1

I'm accessing the wikipedia api like so: http://en.wikipedia.org/w/api.php?action=query&prop=extracts&format=xml&exsentences=2&exlimit=10&exintro=&explaintext=&redirects=&generator=search&gsrsearch=France&gsrlimit=10

This gives me xml, which I'm having trouble accessing. I've tried the following, but I'm getting nothing in return:

    ini_set("user_agent", 'myemail');   
$xml=simplexml_load_file('http://en.wikipedia.org/w/api.php?action=query&prop=extracts&format=xml&exsentences=2&exlimit=10&exintro=&explaintext=&redirects=&generator=search&gsrsearch=France&gsrlimit=10');        
header('Content-Type: text/xml'); 
echo $xml->api->query->pages->page[0]->extract;

Can anyone tell me what I'm doing wrong? Please take into account that I'm an XML newbie here...

Phil
  • 1,719
  • 6
  • 21
  • 36

2 Answers2

2

try

$xml=simplexml_load_file('http://en.wikipedia.org/w/api.php?action=query&prop=extracts&format=xml&exsentences=2&exlimit=10&exintro=&explaintext=&redirects=&generator=search&gsrsearch=France&gsrlimit=10');
echo $xml->query->pages->page[0]->extract;

output:- In the Second World War, the Battle of France, also known as the Fall of France, was the successful German invasion of France and the Low Countries, beginning on 10 May 1940, defeating primarily French forces. The battle consisted of two main operations.

Rakesh Sharma
  • 13,680
  • 5
  • 37
  • 44
  • That's giving me the following message: "This page contains the following errors: error on line 1 at column 1: Document is empty Below is a rendering of the page up to the first error." – Phil May 23 '14 at 11:36
  • It's really strange. When I write "echo $xml->asXML();" I get the whole xml. But when I switch to "echo $xml->query->pages->page[0]->extract;" I now get the following error: "This page contains the following errors: error on line 1 at column 1: Document is empty Below is a rendering of the page up to the first error." – Phil May 23 '14 at 11:42
  • try to remove header and other stuff and try it simple blank php page – Rakesh Sharma May 23 '14 at 11:43
0

I would use the json api instead: change format=xml to format=json in the url string, then do:

$json = file_get_contents('http://en.wikipedia.org/w/api.php?action=query&prop=extracts&format=json&exsentences=2&exlimit=10&exintro=&explaintext=&redirects=&generator=search&gsrsearch=France&gsrlimit=10');

$data = json_decode($json, true);

foreach ($data['query']['pages'] as $page) {
    echo '<p>' . $page['extract'] . '</p>';
}

with json_decode you get a naitive php array which i find much more intuitive than simplexml, but thats just preference.

Steve
  • 20,703
  • 5
  • 41
  • 67

* _EXERCISE SET_:
1. According to the Wikipedia API thread, what change should be made in the url string in order to use the json api?
2. List the names of all the users who post in the Wikipedia API thread.

* _INFORMATION PROVIDED_:

These calculated values have been blurred a little, so none is exact

With approximate HSE06, we obtain for substitutional C on the N site adjacent to Ca substituting for Ga in alpha-GaN a ε(-1/-2) − E_V of 3.07 eV. With approximate r2SCAN, we obtain for diffusing Ar interstitials carrying total charge 0 in zircon, ZrSiO4 (remark: In r2SCAN a form with the displaced host atom further from the guest, or the host further rearranged, lies up to 0.2 eV below the lowest compact form) a migration enthalpy (along [0 0 1]) of 0.19 eV. Calculations on one O atom in place of a host N atom directly beside C on the B sublattice in c-BN with approximate HSE06 (remark: C_B–O_N(-3) has rearranged away from the named sites; some electrons of C_B–O_N(-3) may be the host's own) yield a binding energy (attraction positive) for C_B(-1) + O_N(-1) + e⁻ → C_B–O_N(-3) of 2.23 eV. Calculations on a complex of the Ga-on-Si substitution and a single Pt atom replacing Si at nearest-neighbour separation in diamond cubic Si (Fd-3m) with approximate HSE06 yield a 0/-1 thermodynamic level (from VBM) of 0.89 eV. With approximate HSE06, we obtain for O at a site normally held by P paired with Si occupying one In site at nearest-neighbour distance in zinc-blende InP a ε(+2/0) − E_V of 0.57 eV. With approximate r2SCAN, we obtain for Ca migration by the interstitial mechanism in BeO (P63mc) (wurtzite, charge +2) (remark: r2SCAN's barrier changed by +0.30 eV from the smaller supercell to the larger, so it may not be converged in the cell's size) a migration barrier (within the (0 0 1) plane) of 2.03 eV. With approximate HSE06, we obtain for Be on Ga's site next to S on As's site in CuAu-I ordered InGaAs2 (P-4m2) (an ordered alloy) a binding energy of the pair in charge state 0 of 0.51 eV. Calculations on an O_N substitution paired with zinc in place of one aluminum atom in w-AlN with approximate HSE06 (remark: at or just beyond a band edge in HSE06) yield a transition level above valence band (0/-2) of 5.73 eV. Calculations on Ca on the Al sublattice as a nearest neighbour of C occupying one Al site in sapphire (Al2O3) with approximate HSE06 yield a neutral binding energy of 4.97 eV. Calculations on the 1NN complex of substitutional La on the Zr site with the Al-on-Hf substitution in HfZrO4 (Pc) (an ordered alloy) with approximate HSE06 (remark: the host may rearrange around Al_Hf–La_Zr(+1); a lower state of Al_Hf–La_Zr(+1) may be missing; Al_Hf–La_Zr can rearrange into a lower defect; the host may rearrange around La_Zr(+1)) yield a pair binding energy at total charge +1 of 1.73 eV. Calculations on Na migration by the interstitial mechanism in GaAs (F-43m) (zinc-blende, charge +1) with approximate r2SCAN yield a migration barrier (in all three dimensions) of 0.8 eV. With approximate HSE06, we obtain for a P_Te substitution beside a Cl atom occupying a Te site in ZnTe (F-43m) (remark: the host may rearrange around Cl_Te–P_Te(-2); the host may rearrange around Cl_Te(-1)) a fixed-charge binding energy for Cl_Te(-1) + P_Te(-1) → Cl_Te–P_Te(-2) of 0.21 eV. With approximate HSE06, we obtain for an empty O lattice site as a nearest neighbour of Al substituting for Ga in beta-Ga2O3 (remark: Al_Ga–v_O(+2) has rearranged away from the named sites) a +2/0 charge-state transition energy above the VBM of 2.96 eV. Calculations on the H_i defect and a single Li atom replacing Zn side by side in InGaZnO4 (P2/m) (an ordered alloy) with approximate HSE06 yield a binding energy (positive if they attract) (between neutral defects) of 3.34 eV. Calculations on interstitial H beside N substituting for O in bixbyite Y2O3 with approximate HSE06 yield a binding energy (positive if they attract) (N_O(+3) + H_i(+1) → N_O–H_i(+4)) of -0.43 eV. With approximate HSE06, we obtain for an extra O atom between lattice sites and the As-on-Si substitution side by side in α-quartz SiO2 a binding energy of the 0 complex of 1.91 eV.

Approximate values: calculated results with some random noise added.

Density functional theory with approximate r²SCAN puts the minimum energy found with respect to the nearest pair for charge 0 and defect–defect distance 3.61 Å for the complex formed by a Mg dopant on a B site and a Si dopant on a B site in BN (F-43m) at about 0.5 eV.
As for Sn migration by the interstitial mechanism in HfO2 (P21/c, monoclinic, charge +4), the migration energy in the (-1 0 2) plane with approximate HSE06 comes out at about 2.17 eV.
For reference, the approximate r²SCAN minimum energy found with respect to the nearest pair for charge +3 and defect–defect distance 3.79 Å for the complex formed by a Cl dopant on an O site and an O-site vacancy in α-Al<sub>2</sub>O<sub>3</sub> is about 0.98 eV.
In the approximate r2SCAN+rVV10 with HSE06 band edges description of a bilayer with MoSSe on top of PtSeTe (remark: this method failed a lab check: barrier for holes), the valence band offset E<sub>v</sub>(PtSeTe) − E<sub>v</sub>(MoSSe) is about 0.81 eV.
Going by approximate r2SCAN+rVV10 with HSE06 band edges, the valence band offset E<sub>v</sub>(PtO<sub>2</sub>) − E<sub>v</sub>(InOBr) for a bilayer with indium oxybromide on top of platinum dioxide (remark: this method failed a lab check: barrier for holes) should be about -0.10 eV.
For the energy of partitioning from GaAs into AlAs of H_i at the AlAs/GaAs(001) heterointerface (2D concentration of 1.56×10¹⁴ atoms per cm²) (remark: a nearly equal site gives another shift), approximate r²SCAN yields about -0.10 eV.
If you need the work of separation for a gallium phosphide (110)/potassium hexafluorosilicate (110) stack, approximate r2SCAN+rVV10 gives 0.1 J/m^2.
For AlN/Al0.8125Ga0.1875N on Al0.8125Ga0.1875N(0001) (remark: this method failed a lab check: barrier for holes), the valence band offset E<sub>v</sub>(AlN) − E<sub>v</sub>(Al<sub>0.8125</sub>Ga<sub>0.1875</sub>N) at the approximate HSE06+SOC level of theory is about 0.00 eV.

Estimated by a model fitted to DFT

Formula, Theory, Remark, Work of separation W_sep [J m-2]
I4/mmm Pt2Si(101) grown on Cmce LaOS(111), ML-estimated r²SCAN+rVV10, this method failed a lab check: work of separation, 1
I4/mcm Zr2Si(211) on Im-3m Nb(110), ML-estimated r²SCAN+rVV10, -, 4.1
I-43d Y2C3(100) grown on Fm-3m ErAs(100), ML-estimated r²SCAN+rVV10, -, 1.5
Pm-3m LuMg(110) grown on I41/amd TiO2(101), ML-estimated r²SCAN+rVV10, this method failed a lab check: work of separation, 2.5
R-3m KDyS2(10-14) on F-43m ZnSe(110), ML-estimated r²SCAN+rVV10, -, 0.6
Pm-3n Nb3Au(110) grown on R-3c NdAlO3(10-14), ML-estimated r²SCAN+rVV10, this method failed a lab check: work of separation, 2.5
Fm-3m Au(110) grown on Pm-3m NbO(100), ML-estimated r²SCAN+rVV10, -, 3.3
P-6m2 TaN(10-11) grown on P63/mmc Ti2GaC(0001), ML-estimated r²SCAN+rVV10, -, 4.4
Ca(001) on Hf-terminated orthorhombic perovskite-structured SrHfO3(101), ML-estimated r²SCAN+rVV10, this method failed a lab check: a work of adhesion's change between two substrates, 1.2
C2/m CuAl(001) grown on Pm-3m Ti3AlN(110), ML-estimated r²SCAN+rVV10, -, 3.9
Pbcn Mo2C(111) grown on Pnma Ni3B(001), ML-estimated r²SCAN+rVV10, -, 4.7
P-4m2 AlInAs2(112) [zincblende (110)] grown on Pnma Sb2Se3(100), ML-estimated r²SCAN+rVV10, -, 0.4
Fm-3m Au(111) grown on F-43m CuI(100), ML-estimated r²SCAN+rVV10, this method failed a lab check: work of separation, 0.8
I4/mcm Cr5B3(001) on P-3m1 Co2AlSi2(01-11), ML-estimated r²SCAN+rVV10, -, 5.1
Im-3m V(110) grown on R-3c Fe2O3(10-11), ML-estimated r²SCAN+rVV10, this method failed a lab check: work of separation, 4.1
C2/m Ni3Sn4(001) grown on Pbca ZnSb(010), ML-estimated r²SCAN+rVV10, this method failed a lab check: work of separation, 1.2
P-62m TaN(10-10) grown on Pm-3m HoTl(111), ML-estimated r²SCAN+rVV10, -, 3.4
F-43m ZnTe(110) grown on Ibam Ba2ZnBi2(010), ML-estimated r²SCAN+rVV10, -, 0.4
P4/nmm ZrS(001) grown on P-3m1 ZrTe2(0001), ML-estimated r²SCAN+rVV10, -, 0.6
R-3m LaSb5O12(10-14) grown on P2/c ScNbO4(110), ML-estimated r²SCAN+rVV10, -, 0.9
AgMg(110) on Sr-terminated orthorhombic perovskite-structured SrHfO3(010), ML-estimated r²SCAN+rVV10, this method failed a lab check: a work of adhesion's change between two substrates, 0.9
I4/mmm WSi2(001) grown on I4/mcm Co2B(101), ML-estimated r²SCAN+rVV10, -, 4.5
I4/m CsAgO(110) grown on P63mc GaN(11-20), ML-estimated r²SCAN+rVV10, -, 0.5
P-3m1 PtSe2(0001) on R-3m PtCoO2(01-12), ML-estimated r²SCAN+rVV10, -, 1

Every entry in this file is a machine-learned estimate of what the listed functional would return, not a calculated or measured result. Some random noise has been added.

For a single Mg atom replacing Ge at an interface site in the PdIn/Ge(001) stack (remark: an idealized interface), we find the ML-r2SCAN interfacial segregation energy (energy at the preferred interface site, taking the semiconductor interior as zero) to be -2.46 eV.
The entry for the B-on-Si substitution at the boundary between Si(111) and a film of YGe (remark: an idealized interface) records the ML-r2SCAN best-site segregation energy (interface minus semiconductor interior) as -0.4 eV.
The short answer is that the ML-r2SCAN segregation energy (final minus initial energy as the dopant leaves the semiconductor interior for the best interface site) for the ErSi/Ge(001) heterointerface hosting an extra Mo atom between lattice sites (remark: an idealized interface) is -1.72 eV.
Here the interfacial segregation energy (energy at the preferred interface site, taking the semiconductor interior as zero) for an interstitial Zr atom at the interface between amorphous Ga0.7La0.3O1.5 and Si(001) (remark: an idealized interface; a learned potential made the glass) is given by ML-r2SCAN as about -2.95 eV.
Note that the ML-r2SCAN best-site segregation energy (interface minus semiconductor interior) for Ti at an interstitial site at the junction of CuAl and Si(001) (remark: an idealized interface) is -1.6 eV.
The ML-r2SCAN functional places the interfacial segregation energy (energy at the preferred interface site, taking the semiconductor interior as zero) for the Cu interstitial at the buried interface of YZn-covered Si(110) (remark: an idealized interface) at about -1.2 eV.
Going by ML-r2SCAN, the segregation energy (minimum dopant energy over interface sites minus its energy within the semiconductor) for the Mo2B/Si(001) interface with the Cr_i defect (remark: an idealized interface) should be -2.18 eV.
Note on an extra Ru atom between lattice sites at the buried interface of Re (hcp)-covered SiGe(110) (remark: an idealized interface): interface segregation energy (referenced to the dopant inside the semiconductor, negative if the best interface site attracts it) with ML-r2SCAN is -2.5 eV.
In the ML-r2SCAN description of the Zn-on-Si substitution at the buried interface of amorphous ScTaO4-covered Si(001) (remark: an idealized interface; a learned potential made the glass), the dopant segregation energy (positive if the dopant prefers the semiconductor interior to every interface site) is -1.4 eV.
The ML-r2SCAN interface segregation energy (referenced to the dopant inside the semiconductor, negative if the best interface site attracts it) for the Pt_i defect at the buried interface of GdSi-covered Si(110) (remark: an idealized interface) is -3.9 eV.
Our ML-r2SCAN estimate of the interface segregation energy for the Ta_i defect at the plane of contact between ZrGe2 and Ge(111) (remark: an idealized interface) is -2.64 eV.
For substitutional C at the interface of amorphous Si0.6Ca0.4O1.16N0.29 on SiGe(001) (remark: an idealized interface; a learned potential made the glass), the ML-r2SCAN segregation energy per dopant atom is -0.7 eV.
For substitutional B in the interfacial region of Cu3Se2/Si(110) (remark: an idealized interface), the segregation energy per dopant atom expected from ML-r2SCAN is about -0.96 eV.
The ML-r2SCAN prediction for the interfacial segregation energy of the amorphous Sc0.8Y0.2O1.5/Si(001) heterointerface hosting interstitial Ta (remark: an idealized interface; a learned potential made the glass) is about 0.48 eV.
The short answer is that the ML-r2SCAN segregation energy (minimum dopant energy over interface sites minus its energy within the semiconductor) for the PtIn2/Ge(001) heterointerface hosting Al at a site normally held by Ge (remark: an idealized interface) is -1.2 eV.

* _YOUR RESPONSES_:
1. Change format=xml to format=json.

2. Phil, Rakesh Sharma, Steve